Hiram Haydn


Hiram Collins Haydn was an American author and editor. He was editor in chief at Random House before leaving to help establish Atheneum Publishing. He was also the editor of Phi Beta Kappa's literary journal, The American Scholar, from 1944 to 1973.

Biography

Born in Cleveland, Ohio, Haydn graduated from Amherst College in 1928, and later received a master's degree from Western Reserve University and a Ph.D. from Columbia University in 1942. He married Rachel Hutchinson Norris in 1935, later divorced; in 1945 he married Mary Westcott Tuttle.
In 1945 Haydn became editor, later editor in chief, for Crown Publishers until he moved to Bobbs-Merrill in 1950 and to Random House in 1955, where he became editor in chief in 1956. In 1959 he became one of the founders of Atheneum together with Simon Bessie and Alfred Knopf Jr. He left in 1964 to join Harcourt, Brace & World.
Among the writers he worked with as editor were William Styron, William Goldman, William Faulkner, and Ayn Rand.
He wrote five novels, as well as an academic work about the "counter revolution" that he argued took place during the middle period of the Renaissance.
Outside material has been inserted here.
Computed values

PtB<sub>2</sub> in #59 by AM05 → ΔE<sub>f</sub> 0.13 eV/atom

His memoir, Words & Faces, was published posthumously. During his career he also taught at several colleges including the University of North Carolina, The New School for Social Research, the Center for Advanced Study at Wesleyan University, and the Annenberg School for Communication at the University of Pennsylvania.
Haydn had a seasonal home in Chilmark, Massachusetts, on Martha's Vineyard, where he died of a heart attack in December 1973 at age 66. He was survived by his wife Mary, two sons, and two daughters.